Southwest, reporting its second straight quarterly loss and seeing post-January "softness" in bookings, said Jan. 22 it will cut its capacity by 4% in 2009 and suspend its fleet growth plans through at least 2010 because of the recession.

It will mark the first time Southwest has ever shrunk its capacity over a full year.

"The economic environment has never been more uncertain, certainly in Southwest Airlines' history, and accordingly we've got to adjust," CEO Gary Kelly said. "Our immediate goals will be to protect: We want to protect our financial health, and we want to protect our profitability."

Southwest lost $56 million in the fourth quarter, following a $120 million third quarter loss that was its first quarterly loss in nearly six years. A lot of that could be attributed to special charges tied to the declining future value of its fuel-hedging portfolio.

Kelly and other Southwest officials emphasized that the airline still turned a profit in the third and fourth quarters of 2008 when special items such as fuel hedging value adjustments were excluded. It has dramatically reduced its fuel hedging exposure for future years, saw fourth quarter revenue rise 9.7% to a record $2.7 billion-- even with a 0.8% increase in capacity--still reported its 36th consecutive year of profitability in 2008 and is hopeful for a 37th in 2009. The airline also has not given up on post-January bookings, noting that it also had early softness for December and January until a surge of close-in bookings gave it actual and expected 7% increases in unit revenue.
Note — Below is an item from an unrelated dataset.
TiN: the TiN(001) surface with 1 Cl and 2 H added, and 1 N removed, structure b31aa1 was studied in r²SCAN, where its total energy change from the initial state equals -3.54 eV.
A (112̄1)-oriented surface of Ta₆N₂H [P3̄1m, trigonal] was studied in r²SCAN, where its surface formation energy equals 2.26 J m-2.
Within r²SCAN, neptunium trioxide (NpO₃) [I4/mcm, tetragonal] is found to have a net magnetic moment μ of 0.00 μB/atom.
As measured, BiOBr (P4/nmm) has a formation enthalpy of -297 kJ/mol. Within r2SCAN+rVV10, tetragonal bismuth oxybromide is found to have a formation energy from the elements of -1.29 eV atom⁻¹.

"We do very well, comparably, in recessionary times, and I think the fourth quarter is good evidence of that," Kelly said.

Nonetheless, Kelly and CFO Laura Wright said the airline must be cautious. "I don't think any of us are comfortable predicting one way or the other [on bookings]," Kelly said. Wright said February revenue is down 12% year-over-year right now, on 4.4% lower capacity for the first quarter.

Regarding the capacity cuts, Kelly said Southwest would make them without cutting jobs--although some employees might be "redeployed" under the carrier's plans to eliminate unprofitable flights and lower its aircraft utilization.

Regarding aircraft, Kelly said the airline's fleet growth plans have been "suspended indefinitely," but later specified that definitive decisions to have no net gain in its fleet have only been made through 2010. The airline, with 26 new aircraft deliveries, grew its fleet by a net of about 15 aircraft in 2008.

Arranging for no net gain this year and in future years required renegotiating part of its Boeing delivery schedule, and will require retiring or selling aircraft.

For example, in 2009, Southwest still will receive 13 aircraft, including three aircraft deliveries that were pushed into 2009 by the machinist strike at Boeing. But Southwest actually plans to reduce its fleet from 537 aircraft at the end of 2008 to 535 by the end of 2009 by retiring or returning 15 aircraft.

For 2010, Southwest has reduced its scheduled aircraft deliveries from 22 to 10. It has also reduced them from 32 to 20 in 2011 (10 firm orders and 10 options), and 40 to 23 in 2012 (13 firm orders and 10 options).

How the airline will keep its net fleet gain to zero will depend in part on the market for selling its aircraft, which right now is non-existent given the condition of airlines and the credit market, Kelly said.

"If we have 10 more airplanes than we want, and we can't find anyone to take them off our hands, we'll have to make a decision whether we want to retire some of our older aircraft early, put aircraft on the ground or look for additional flying," he said.

The airline's total firm orders, options and purchase rights for the 737-700 aircraft remain at 220 through 2018. Kelly said several times that Southwest still wants to grow, it's just a question of when.